To avoid exhaustion of computing resources, if needed, please be sure to change the settings for model estimation and posterior prediction to accomodate your number of CPU cores and the amount of availiable RAM. This can be done on Lines 206-215 in TFlex_holds_mini_project_results_estimate_models.R. See also Lines 17-23 in TFlex_holds_mini_project_results_figure_survfit_basehazfit.R and Lines 9-14 in TFlex_holds_mini_project_results_figure_survival_fitted_values.R.

Things to Keep In Mind

1. The Micromamba/Conda virtual environment can be activated in any directory after its creation. Therefore, please make sure to change your working directory to the folder used to sore your copy of this repository so that the file paths in the various scripts (e.g., TFlex_holds_mini_project_process_data.R) are valid. Along this line, do note that the scripts that call data placed inside of sub-folders (e.g., NSAPH_zip_zcta_crosswalk) use path names reflective of nesting.

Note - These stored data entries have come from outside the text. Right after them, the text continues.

Surrogate-model predictions for possibly hypothetical materials (not simulated directly)

an ML model of the study of adsorption in HSE06 (starting from r2SCAN's structures) gives the (001) surface of SrScMg2 (P4/mmm) a CO adsorption energy (HSE06) of -1.8 eV. ML-r2SCAN predicts that the (11-20) surface of Y8AsP3S4 (R-3m) has a meta-GGA (r2SCAN) adsorption energy for *H of 0.0 eV. ML-RPBE predicts that the Cu2SiO4(100) surface (Fd-3m) has a ΔE_O (RPBE) of 2.6 eV. an ML model of the study of adsorption in HSE06+D4 (starting from r2SCAN's structures) predicts that the Na2Si2HgSb2Se9(312) surface (I-42m) has an O adsorption energy (HSE06+D4) of 1.0 eV. an ML model of the study of adsorption in HSE06+D4 (starting from r2SCAN's structures) predicts that the UCoGe(010) surface (Imma) has a H adsorption energy (HSE06+D4) of -0.6 eV. ML-r2SCAN predicts that the HfNb2O7(010) surface (Pnna) has a r2SCAN Ead(H2O) of -1.1 eV. an ML model of the study of adsorption in HSE06 (starting from r2SCAN's structures) predicts that the (11-20) surface of CdNa3Te3 (P63/m) has a CO adsorption energy (HSE06) of -0.1 eV. ML-r2SCAN predicts that the Sr6Mg23(0001) surface (R32) has a meta-GGA (r2SCAN) adsorption energy for *O of -2.5 eV.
At the ML-r2SCAN+rVV10 level, the Ti (0001)/La2O2S (0001) interface (remark: this method failed a lab check) shows a work of separation of 2.17 J/m².
At the ML-r2SCAN+rVV10 level, F-43m LiZnP(110) on P21/c TaON(111), fit 2 (remark: this method failed a lab check) shows a work of separation of 0.93 J/m².
According to ML-r2SCAN+rVV10, the WP2 (021)/BeO (0001)A interface (remark: this method failed a lab check) has a work of separation of 1.05 J/m².
At the ML-r2SCAN+rVV10 level, P-3m1 MgI2(0001) on Pmn21 Cu3PSe4(010) (remark: this method failed a lab check) shows a work of separation of 0.22 J/m².
According to ML-r2SCAN+rVV10, the Ag (111)/Na4OI2 (001) interface (remark: this method failed a lab check) has a work of separation of 0.46 J/m².
At the ML-r2SCAN+rVV10 level, Pnma LaYO3(100) on P4/nmm SnO(001) (remark: this method failed a lab check) shows a work of separation of 0.42 J/m².
At the ML-r2SCAN+rVV10 level, the Si (100)/Ba2In2O5 (100) interface (remark: this method failed a lab check) shows a work of separation of 3.07 J/m².
According to ML-r2SCAN+rVV10, the SrMnO3 (111)/CrN (100) interface (remark: this method failed a lab check) has a work of separation of 2.18 J/m².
Machine-learning estimates:

| compound | method | remark | unrelaxed work of separation [J/m²] |
|---|---|---|---|
| film of largely disordered Zr3Ba on a-ZrO2, with 2 O/nm² at the interface | ML-DFT-r2SCAN | a learned potential made the glass | 3.98 |
| film of Ca3Mn on a-HfO2 | ML-DFT-r2SCAN | a learned potential made the glass | 2.89 |
| film of AuPt on a-HfSiO4 | ML-DFT-r2SCAN | a learned potential made the glass | 0.47 |
| film of W3Nb on a-ZrO2 | ML-DFT-r2SCAN | a learned potential made the glass | 3.28 |
| film of AlFe on a-HfO2 | ML-DFT-r2SCAN | a learned potential made the glass | 2.14 |
| film of Hg on a-Al2O3 | ML-DFT-r2SCAN | a learned potential made the glass | 0.34 |
| film of Ta3Zn on a-HfO2 | ML-DFT-r2SCAN | a learned potential made the glass | 2.35 |
| film of crystalline Pd3V on a-HfO2 | ML-DFT-r2SCAN | a learned potential made the glass | 2.21 |
| film of crystalline Tc3Nb on a-Al2O3 | ML-DFT-r2SCAN | a learned potential made the glass | 2.47 |
| crystalline MoRe on amorphous HfSiO4 with 4.5 O/nm² between them | ML-DFT-r2SCAN | a learned potential made the glass | 1.54 |
| film of crystalline Cu3Ta on a-ZrO2, with 7 O/nm² at the interface | ML-DFT-r2SCAN | a learned potential made the glass | 3.42 |
| film of CaPb on a-Al2O3 | ML-DFT-r2SCAN | a learned potential made the glass | 1.85 |
| film of Mn3Si on a-HfO2 | ML-DFT-r2SCAN | a learned potential made the glass | 2.13 |
| film of BeHf on a-ZrO2 | ML-DFT-r2SCAN | a learned potential made the glass | 4.29 |
| Pt3Ca on amorphous ZrO2 with 2 O/nm² between them | ML-DFT-r2SCAN | a learned potential made the glass | 2.85 |
| film of crystalline Zr3Nb on a-ZrO2, with 2 O/nm² at the interface | ML-DFT-r2SCAN | a learned potential made the glass | 4.06 |
| film of crystalline TaZr on a-HfO2 | ML-DFT-r2SCAN | a learned potential made the glass | 3.59 |
| largely disordered Ca on amorphous Al2O3 with 4.5 O/nm² between them | ML-DFT-r2SCAN | a learned potential made the glass | 2.75 |
| film of CaGa on a-HfO2 | ML-DFT-r2SCAN | a learned potential made the glass | 2.65 |
| film of crystalline Ti3Ir on a-ZrO2, with 4.5 O/nm² at the interface | ML-DFT-r2SCAN | a learned potential made the glass | 4.56 |
| film of CdTi on a-HfO2 | ML-DFT-r2SCAN | a learned potential made the glass | 2.07 |
| Si3In on amorphous HfO2 | ML-DFT-r2SCAN | a learned potential made the glass | 1.49 |
| film of largely disordered IrPb on a-HfO2, with 2 O/nm² at the interface | ML-DFT-r2SCAN | a learned potential made the glass | 1.39 |
| crystalline Zr3HfN4 on amorphous HfSiO4 | ML-DFT-r2SCAN | a learned potential made the glass | 1.30 |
{"compound": "amorphous Si₀.₄K₀.₃₆B₀.₁₅Na₀.₀₉O₁.₂₅", "method": "ML-r²SCAN+rVV10", "remark": "a learned potential made the glass", "formation energy [eV/atom]": -2.7}
{"compound": "amorphous Zr₀.₈₆Ge₀.₁₄O₂", "method": "ML-r²SCAN+rVV10", "remark": "a learned potential made the glass", "formation energy [eV/atom]": -3.4}
{"compound": "amorphous Co43Fe43P14", "method": "ML-r2SCAN", "remark": "a learned potential made the glass", "formation energy [eV/atom]": -0.1}
{"compound": "amorphous Ni₀.₅₅La₀.₄₅", "method": "ML-r2SCAN", "remark": "a learned potential made the glass", "formation energy [eV/atom]": -0.2}
{"compound": "amorphous La₀.₆₁Hf₀.₂₂Al₀.₁₇O₁.₆₁", "method": "ML-r²SCAN+rVV10", "remark": "a learned potential made the glass", "formation energy [eV/atom]": -3.7}
{"compound": "amorphous W₀.₆₈N₀.₃₂", "method": "ML-r2SCAN", "remark": "a learned potential made the glass", "formation energy [eV/atom]": 0.1}
{"compound": "amorphous Zr₀.₄Ti₀.₂₂As₀.₃₈", "method": "ML-r²SCAN+rVV10", "remark": "a learned potential made the glass", "formation energy [eV/atom]": -0.9}
{"compound": "amorphous Ge₀.₄₅Se₀.₄₄S₀.₁₁", "method": "ML-r²SCAN+rVV10", "remark": "a learned potential made the glass", "formation energy [eV/atom]": -0.2}
{"compound": "amorphous SiTaOxNy (Si:Ta = 92:8, O:N = 49:51)", "method": "ML-r²SCAN+rVV10", "remark": "a learned potential made the glass", "formation energy [eV/atom]": -1.9}
{"compound": "amorphous Si₀.₉₈Na₀.₀₂O₁.₉₇", "method": "ML-r²SCAN+rVV10", "remark": "a learned potential made the glass", "formation energy [eV/atom]": -3.0}
{"compound": "amorphous La₀.₄₆Ti₀.₃₅Nb₀.₁₉O₁.₈₆₅", "method": "ML-r²SCAN+rVV10", "remark": "a learned potential made the glass", "formation energy [eV/atom]": -3.5}
{"compound": "amorphous In55Zn30Ag15 oxide", "method": "ML-r²SCAN+rVV10", "remark": "a learned potential made the glass", "formation energy [eV/atom]": -1.6}
{"compound": "amorphous Sn45Te30Se14Mg11 oxide", "method": "ML-r²SCAN+rVV10", "remark": "a learned potential made the glass", "formation energy [eV/atom]": -1.6}
{"compound": "amorphous Al₀.₁₇Ge₀.₄₇Sb₀.₀₈Se₀.₂₈", "method": "ML-r²SCAN+rVV10", "remark": "a learned potential made the glass", "formation energy [eV/atom]": -0.3}
{"compound": "amorphous Ge₀.₂₄Sb₀.₁₁Te₀.₆₁S₀.₀₄", "method": "ML-r²SCAN+rVV10", "remark": "a learned potential made the glass", "formation energy [eV/atom]": 0.0}
{"compound": "amorphous Hf85Cu15 oxide", "method": "ML-r²SCAN+rVV10", "remark": "a learned potential made the glass", "formation energy [eV/atom]": -3.5}
{"compound": "amorphous Sn₀.₅₁In₀.₂₇Ge₀.₂₂O₁.₈₆₅", "method": "ML-r²SCAN+rVV10", "remark": "a learned potential made the glass", "formation energy [eV/atom]": -1.7}
{"compound": "amorphous Ga₀.₄₉Si₀.₃P₀.₂₁O₁.₈₆", "method": "ML-r²SCAN+rVV10", "remark": "a learned potential made the glass", "formation energy [eV/atom]": -2.4}
{"compound": "amorphous HfZrOxNy (Hf:Zr = 72:28, O:N = 90:10)", "method": "ML-r²SCAN+rVV10", "remark": "a learned potential made the glass", "formation energy [eV/atom]": -3.5}
{"compound": "amorphous HfLuOxNy (Hf:Lu = 85:15, O:N = 53:47)", "method": "ML-r²SCAN+rVV10", "remark": "a learned potential made the glass", "formation energy [eV/atom]": -2.8}
{"compound": "amorphous SiMgOxNy (Si:Mg = 63:37, O:N = 61:39)", "method": "ML-r²SCAN+rVV10", "remark": "a learned potential made the glass", "formation energy [eV/atom]": -2.2}
{"compound": "amorphous Si11Zr6Se83", "method": "ML-r²SCAN+rVV10", "remark": "a learned potential made the glass", "formation energy [eV/atom]": -0.2}
{"compound": "amorphous Si87Cr13 oxynitride with 39% N", "method": "ML-r²SCAN+rVV10", "remark": "a learned potential made the glass", "formation energy [eV/atom]": -2.1}
{"compound": "amorphous As₀.₁₇S₀.₈₃", "method": "ML-r²SCAN+rVV10", "remark": "a learned potential made the glass", "formation energy [eV/atom]": 0.0}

A fitted model's guesses for possibly hypothetical materials.

Formula  Symmetry  Theory  J_s [T]
Ba₂SnUO₆  Fm3̄m  ML-r²SCAN+U  0.050
AuMnO4  C2/m  ML-r²SCAN+rVV10  0.010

2. The code/analysis has been tested on macOS only. No guarantees are offered for Windows or Linux. Also, see the Stan documentation (https://mc-stan.org/docs/reference-manual/reproducibility.html).

3. As opposed to generating stand-alone files, in general, the R code to create the tables (e.g., see the bottom of TFlex_holds_mini_project_results_estimates_tabular.R) spits out LaTeX code which was pasted (in part) into the source script used to compile our paper. Final/exact table styling was achieved using LaTeX itself.